*Prompt*: Below are some records. Print exactly the lines between the one holding "O -5.791 2.639 27.688" and the one holding "Relaxed structures: BaGeF6", inclusive, and nothing else.

- Opening Delimiter -

Relaxed structures: Ba3HfPb2O9

One point defect at a time was put into Ba3HfPb2O9: O vacancy (site 4 of 4); Ba vacancy (site 1 of 2). The perfect cell has 30 atoms. Its lattice was held, and the atoms relaxed.

Ba3HfPb2O9 (P4/mmm), relaxed in PBEsol (VASP):
{"group": "P4/mmm", "cell": {"a": 4.233, "c": 12.691}, "sites": [["Ba", "1a", 0, 0, 0], ["Ba", "2g", 0, 0, 0.3366], ["Hf", "1d", 0.5, 0.5, 0.5], ["O", "1c", 0.5, 0.5, 0], ["O", "2e", 0, 0.5, 0.5], ["O", "2h", 0.5, 0.5, 0.3399], ["O", "4i", 0, 0.5, 0.1704], ["Pb", "2h", 0.5, 0.5, 0.1697]]}

A neutral O vacancy (site 4 of 4) in Ba3HfPb2O9 (P4/mmm), 30-atom cell, relaxed in r2SCAN (VASP):
{"group": "Fmmm", "cell": {"a": 8.497, "b": 8.497, "c": 25.482}, "sites": [["Ba", "8c", 0, 0.25, 0.25], ["Ba", "16m", 0, 0.2434, 0.4129], ["Hf", "8g", 0.2322, 0, 0], ["O", "4a", 0, 0, 0], ["O", "8d", 0.25, 0, 0.25], ["O", "8e", 0.25, 0.25, 0], ["O", "8i", 0, 0, 0.153], ["O", "8i", 0, 0, 0.3288], ["O", "16j", 0.25, 0.25, 0.16], ["O", "16n", 0.1861, 0, 0.4282], ["Pb", "16n", 0.2486, 0, 0.3353]]}

A neutral O vacancy (site 4 of 4) in Ba3HfPb2O9 (P4/mmm), 30-atom cell, relaxed in PBEsol (VASP):
{"group": "Fmmm", "cell": {"a": 8.466, "b": 8.466, "c": 25.383}, "sites": [["Ba", "8c", 0, 0.25, 0.25], ["Ba", "16m", 0, 0.2428, 0.4131], ["Hf", "8g", 0.2329, 0, 0], ["O", "4a", 0, 0, 0], ["O", "8d", 0.25, 0, 0.25], ["O", "8e", 0.25, 0.25, 0], ["O", "8i", 0, 0, 0.1516], ["O", "8i", 0, 0, 0.3277], ["O", "16j", 0.25, 0.25, 0.1593], ["O", "16n", 0.1828, 0, 0.4281], ["Pb", "16n", 0.2487, 0, 0.3356]]}

A neutral Ba vacancy (site 1 of 2) in Ba3HfPb2O9 (P4/mmm), 30-atom cell, relaxed in r2SCAN (VASP):
{"group": "I4mm", "cell": {"a": 6.008, "c": 25.482}, "sites": [["Ba", "2a", 0, 0, 0.1695], ["Ba", "2a", 0, 0, 0.4953], ["Ba", "2a", 0, 0, 0.6665], ["Ba", "2a", 0, 0, 0.8317], ["Ba", "2a", 0, 0, 0.999], ["Hf", "4b", 0, 0.5, 0.2508], ["O", "4b", 0, 0.5, 0.1691], ["O", "4b", 0, 0.5, 0.3289], ["O", "4b", 0, 0.5, 0.4997], ["O", "8c", 0.2385, 0.2385, 0.9219], ["O", "8c", 0.2427, 0.2427, 0.7461], ["O", "8c", 0.25, 0.25, 0.5865], ["Pb", "4b", 0, 0.5, 0.0838], ["Pb", "4b", 0, 0.5, 0.412]]}

A neutral Ba vacancy (site 1 of 2) in Ba3HfPb2O9 (P4/mmm), 30-atom cell, relaxed in PBEsol (VASP):
{"group": "I4mm", "cell": {"a": 5.986, "c": 25.383}, "sites": [["Ba", "2a", 0, 0, 0.1692], ["Ba", "2a", 0, 0, 0.4948], ["Ba", "2a", 0, 0, 0.6664], ["Ba", "2a", 0, 0, 0.8303], ["Ba", "2a", 0, 0, 0.9987], ["Hf", "4b", 0, 0.5, 0.2501], ["O", "4b", 0, 0.5, 0.1688], ["O", "4b", 0, 0.5, 0.3284], ["O", "4b", 0, 0.5, 0.4995], ["O", "8c", 0.2381, 0.2381, 0.9233], ["O", "8c", 0.2422, 0.2422, 0.7456], ["O", "8c", 0.2499, 0.2499, 0.0875], ["Pb", "4b", 0, 0.5, 0.0834], ["Pb", "4b", 0, 0.5, 0.4115]]}
Relaxed structures: Ge3N4

In Ge3N4, every Ge atom was replaced by Si or Sn. Each began in the structure of Ge3N4, and the atoms and the lattice relaxed within its symmetry.

Sn3N4 (P63/m), relaxed in PBE (GPAW):
{"group": "P6_3/m", "cell": {"a": 8.916, "c": 3.463}, "sites": [["N", "2c", "1/3", "2/3", 0.25], ["N", "6h", 0.0169, 0.6874, 0.75], ["Sn", "6h", 0.1593, 0.7521, 0.25]]}
Relaxed structures: Fm-3m NaCl(100) on C2/m Al2O3(100)

2 cells of NaCl(100) on 2 of Al2O3(100), with [010] along [001]; the film is strained by +4.6% and +1.1% in the plane and −0.9% along its normal. The learned potential PET-MAD placed the film on the substrate, for up to three pairs of terminations. DFT then relaxed up to 6 Å on each side of the interface, with the rest of the substrate held and the rest of the film rigid, and the same atoms of each slab alone.

The interface (32 Al, 14 Cl, 14 Na and 48 O atoms), relaxed in r2SCAN+rVV10:
108
Lattice="0 5.6097 0 -5.8057 0 0 0 0 53.76" pbc="T T F"
O -4.354 1.139 6.702
O -1.451 1.139 6.702
O -4.355 4.311 6.727
O -1.452 4.311 6.727
Al -2.902 5.534 6.961
Al 0 5.534 6.961
Al -4.354 2.719 7.541
Al -1.451 2.719 7.541
O -5.805 2.703 8.556
O -2.902 2.703 8.556
O -5.805 5.559 8.78
O -2.902 5.559 8.78
Al -4.354 5.522 9.746
Al -1.451 5.522 9.746
Al -5.805 2.798 10.437
Al -2.902 2.798 10.437
O -4.354 3.965 10.53
O -1.451 3.965 10.53
O -4.353 1.454 10.636
O -1.451 1.454 10.636
O -2.903 2.636 12.383
O 0 2.636 12.383
O -2.903 0.106 12.512
O 0 0.106 12.512
Al -4.354 1.284 12.553
Al -1.451 1.284 12.553
Al -2.903 4.162 13.321
Al 0 4.162 13.321
O -4.354 4.113 14.303
O -1.451 4.113 14.303
O -4.354 1.406 14.412
O -1.451 1.406 14.412
Al -2.903 1.357 15.394
Al 0 1.357 15.394
Al -4.354 4.235 16.162
Al -1.451 4.235 16.162
O -2.903 5.413 16.204
O 0 5.413 16.204
O -2.903 2.883 16.332
O 0 2.883 16.332
O -4.354 4.061 18.085
O -1.451 4.061 18.085
O -4.354 1.531 18.213
O -1.451 1.531 18.213
Al -2.903 2.709 18.255
Al 0 2.709 18.255
Al -4.354 5.587 19.023
Al -1.451 5.587 19.023
O -2.903 5.538 20.005
O 0 5.538 20.005
O -2.903 2.831 20.114
O 0 2.831 20.114
Al -4.354 2.782 21.096
Al -1.451 2.782 21.096
Al -2.903 0.05 21.864
Al 0 0.05 21.864
O -4.354 1.228 21.906
O -1.451 1.228 21.906
O -4.354 4.308 22.034
O -1.451 4.308 22.034
O -2.897 5.486 23.789
O -0.003 5.486 23.789
O -2.898 2.972 23.902
O -0.003 2.972 23.903
Al -4.353 4.138 23.971
Al -1.45 4.143 23.976
Al -2.885 1.416 24.685
Al -0.014 1.416 24.686
O -4.353 1.379 25.626
O -1.45 1.381 25.683
O -4.353 4.238 25.847
O -1.45 4.238 25.862
Al -5.797 4.22 26.86
Al -2.908 4.22 26.86
Al -4.353 1.405 27.416
Al -1.45 1.407 27.548
O -5.792 0.179 27.713
O -2.914 0.179 27.713
O -5.791 2.639 27.688
O -2.915 2.639 27.688
Cl -1.449 1.429 30.383
Na -1.447 4.235 30.404
Cl -4.352 4.224 30.576
Na -4.351 1.42 30.653
Na -1.45 1.426 33.242
Cl -1.45 4.231 33.236
Cl -4.354 1.423 33.317
Na -4.352 4.228 33.272
Na -4.355 1.426 36.03
Cl -1.452 1.426 36.03
Cl -4.355 4.231 36.03
Na -1.452 4.231 36.03
Cl -4.355 1.426 38.781
Na -1.452 1.426 38.781
Na -4.355 4.231 38.781
Cl -1.452 4.231 38.781
Na -4.355 1.426 41.531
Cl -1.452 1.426 41.531
Cl -4.355 4.231 41.531
Na -1.452 4.231 41.531
Cl -4.356 1.426 44.272
Na -1.437 1.433 44.303
Na -4.34 4.238 44.303
Cl -1.453 4.231 44.272
Na -4.349 1.428 46.984
Na -1.446 4.233 46.984
Cl -1.448 1.426 47.085
Cl -4.351 4.231 47.085

The strained slab of Fm-3m NaCl(100) alone (14 Cl and 14 Na atoms), relaxed in r2SCAN+rVV10:
28
Lattice="0 5.6097 0 -5.8057 0 0 0 0 30.24" pbc="T T F"
Cl -1.451 1.427 6.828
Cl -4.356 4.232 6.814
Na -4.357 1.432 6.928
Na -1.442 4.228 6.921
Cl -4.359 1.424 9.631
Na -1.453 1.424 9.6
Na -4.351 4.223 9.592
Cl -1.456 4.229 9.632
Na -4.362 1.428 12.372
Cl -1.459 1.428 12.372
Cl -4.362 4.232 12.372
Na -1.459 4.232 12.372
Cl -4.362 1.428 15.122
Na -1.459 1.428 15.122
Na -4.362 4.232 15.122
Cl -1.459 4.232 15.122
Na -4.362 1.428 17.872
Cl -1.459 1.428 17.872
Cl -4.362 4.232 17.872
Na -1.459 4.232 17.872
Cl -4.362 1.428 20.613
Na -1.444 1.435 20.644
Na -4.347 4.239 20.644
Cl -1.459 4.233 20.613
Na -4.356 1.43 23.325
Na -1.453 4.234 23.325
Cl -1.454 1.427 23.426
Cl -4.357 4.232 23.426

Relaxed structures: BaGeF6

Biaxial strain was applied to BaGeF6 in the (0001) plane. Positive strain is tensile. The atoms and the rest of the lattice relaxed, so that the only stress is the imposed one.

BaGeF6 (R-3m), +0.8% biaxial strain in the (0001) plane, relaxed in PBE (GPAW):
{"group": "R-3m", "cell": {"a": 7.557, "c": 7.188}, "sites": [["Ba", "3b", 0, 0, 0.5], ["F", "18h", 0.1085, 0.5543, 0.8196], ["Ge", "3a", 0, 0, 0]]}

BaGeF6 (R-3m), +1.6% biaxial strain in the (0001) plane, relaxed in PBE (GPAW):
{"group": "R-3m", "cell": {"a": 7.617, "c": 7.161}, "sites": [["Ba", "3b", 0, 0, 0.5], ["F", "18h", 0.11, 0.555, 0.8201], ["Ge", "3a", 0, 0, 0]]}

BaGeF6 (R-3m), +2.4% biaxial strain in the (0001) plane, relaxed in PBE (GPAW):
{"group": "R-3m", "cell": {"a": 7.677, "c": 7.134}, "sites": [["Ba", "3b", 0, 0, 0.5], ["F", "18h", 0.1109, 0.2218, 0.154], ["Ge", "3a", 0, 0, 0]]}

BaGeF6 (R-3m), +2.4% biaxial strain in the (0001) plane, other dimensions held, relaxed in PBE (GPAW):
{"group": "R-3m", "cell": {"a": 7.677, "c": 7.219}, "sites": [["Ba", "3b", 0, 0, 0.5], ["F", "18h", 0.1109, 0.2217, 0.1526], ["Ge", "3a", 0, 0, 0]]}

Relaxed crystal structures

NaAlSnSe4 (I-4), relaxed in r2SCAN+rVV10:
{"group": "I-4", "cell": {"a": 6.541, "c": 9.381}, "sites": [["Na", "2a", 0, 0, 0], ["Al", "2c", 0, 0.5, 0.25], ["Sn", "2b", 0, 0, 0.5], ["Se", "8g", 0.215, 0.2409, 0.3502]]}

NaAlSiTe4 (I-4), relaxed in r2SCAN+rVV10:
{"group": "I-4", "cell": {"a": 6.896, "c": 9.68}, "sites": [["Na", "2a", 0, 0, 0], ["Al", "2c", 0, 0.5, 0.25], ["Si", "2b", 0, 0, 0.5], ["Te", "8g", 0.2108, 0.2184, 0.3557]]}

AuAlGeS4 (I-4), relaxed in r2SCAN+rVV10:
{"group": "I-4", "cell": {"a": 5.453, "c": 9.992}, "sites": [["Au", "2a", 0, 0, 0], ["Al", "2c", 0, 0.5, 0.25], ["Ge", "2b", 0, 0, 0.5], ["S", "8g", 0.233, 0.226, 0.3642]]}

AgAlGeSe4 (I-4), relaxed in r2SCAN+rVV10:
{"group": "I-4", "cell": {"a": 5.9, "c": 10.234}, "sites": [["Ag", "2a", 0, 0, 0], ["Ge", "2c", 0, 0.5, 0.25], ["Al", "2b", 0, 0, 0.5], ["Se", "8g", 0.2311, 0.2354, 0.3632]]}

NaAlSnSe4 (I-4), no spin, relaxed in r2SCAN+rVV10:
{"group": "I-4", "cell": {"a": 5.484, "c": 13.751}, "sites": [["Al", "2a", 0, 0, 0], ["Na", "2c", 0, 0.5, 0.25], ["Sn", "2b", 0, 0, 0.5], ["Se", "8g", 0.2802, 0.244, 0.3887]]}

LiPbAlS4 (I-4), relaxed in r2SCAN:
{"group": "I-4", "cell": {"a": 5.747, "c": 10.265}, "sites": [["Li", "2a", 0, 0, 0], ["Al", "2c", 0, 0.5, 0.25], ["Pb", "2b", 0, 0, 0.5], ["S", "8g", 0.2439, 0.2645, 0.3605]]}

AgAlSnS4 (I-4), relaxed in r2SCAN+rVV10:
{"group": "I-4", "cell": {"a": 5.632, "c": 10.3}, "sites": [["Ag", "2a", 0, 0, 0], ["Sn", "2c", 0, 0.5, 0.25], ["Al", "2b", 0, 0, 0.5], ["S", "8g", 0.2376, 0.2197, 0.3706]]}

LiAlSnSe4 (I-4), relaxed in r2SCAN:
{"group": "I-4", "cell": {"a": 5.927, "c": 10.684}, "sites": [["Li", "2a", 0, 0, 0], ["Al", "2c", 0, 0.5, 0.25], ["Sn", "2b", 0, 0, 0.5], ["Se", "8g", 0.2456, 0.2489, 0.3613]]}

- Closing Delimiter -

*Written solution*:
O -5.791 2.639 27.688
O -2.915 2.639 27.688
Cl -1.449 1.429 30.383
Na -1.447 4.235 30.404
Cl -4.352 4.224 30.576
Na -4.351 1.42 30.653
Na -1.45 1.426 33.242
Cl -1.45 4.231 33.236
Cl -4.354 1.423 33.317
Na -4.352 4.228 33.272
Na -4.355 1.426 36.03
Cl -1.452 1.426 36.03
Cl -4.355 4.231 36.03
Na -1.452 4.231 36.03
Cl -4.355 1.426 38.781
Na -1.452 1.426 38.781
Na -4.355 4.231 38.781
Cl -1.452 4.231 38.781
Na -4.355 1.426 41.531
Cl -1.452 1.426 41.531
Cl -4.355 4.231 41.531
Na -1.452 4.231 41.531
Cl -4.356 1.426 44.272
Na -1.437 1.433 44.303
Na -4.34 4.238 44.303
Cl -1.453 4.231 44.272
Na -4.349 1.428 46.984
Na -1.446 4.233 46.984
Cl -1.448 1.426 47.085
Cl -4.351 4.231 47.085

The strained slab of Fm-3m NaCl(100) alone (14 Cl and 14 Na atoms), relaxed in r2SCAN+rVV10:
28
Lattice="0 5.6097 0 -5.8057 0 0 0 0 30.24" pbc="T T F"
Cl -1.451 1.427 6.828
Cl -4.356 4.232 6.814
Na -4.357 1.432 6.928
Na -1.442 4.228 6.921
Cl -4.359 1.424 9.631
Na -1.453 1.424 9.6
Na -4.351 4.223 9.592
Cl -1.456 4.229 9.632
Na -4.362 1.428 12.372
Cl -1.459 1.428 12.372
Cl -4.362 4.232 12.372
Na -1.459 4.232 12.372
Cl -4.362 1.428 15.122
Na -1.459 1.428 15.122
Na -4.362 4.232 15.122
Cl -1.459 4.232 15.122
Na -4.362 1.428 17.872
Cl -1.459 1.428 17.872
Cl -4.362 4.232 17.872
Na -1.459 4.232 17.872
Cl -4.362 1.428 20.613
Na -1.444 1.435 20.644
Na -4.347 4.239 20.644
Cl -1.459 4.233 20.613
Na -4.356 1.43 23.325
Na -1.453 4.234 23.325
Cl -1.454 1.427 23.426
Cl -4.357 4.232 23.426

Relaxed structures: BaGeF6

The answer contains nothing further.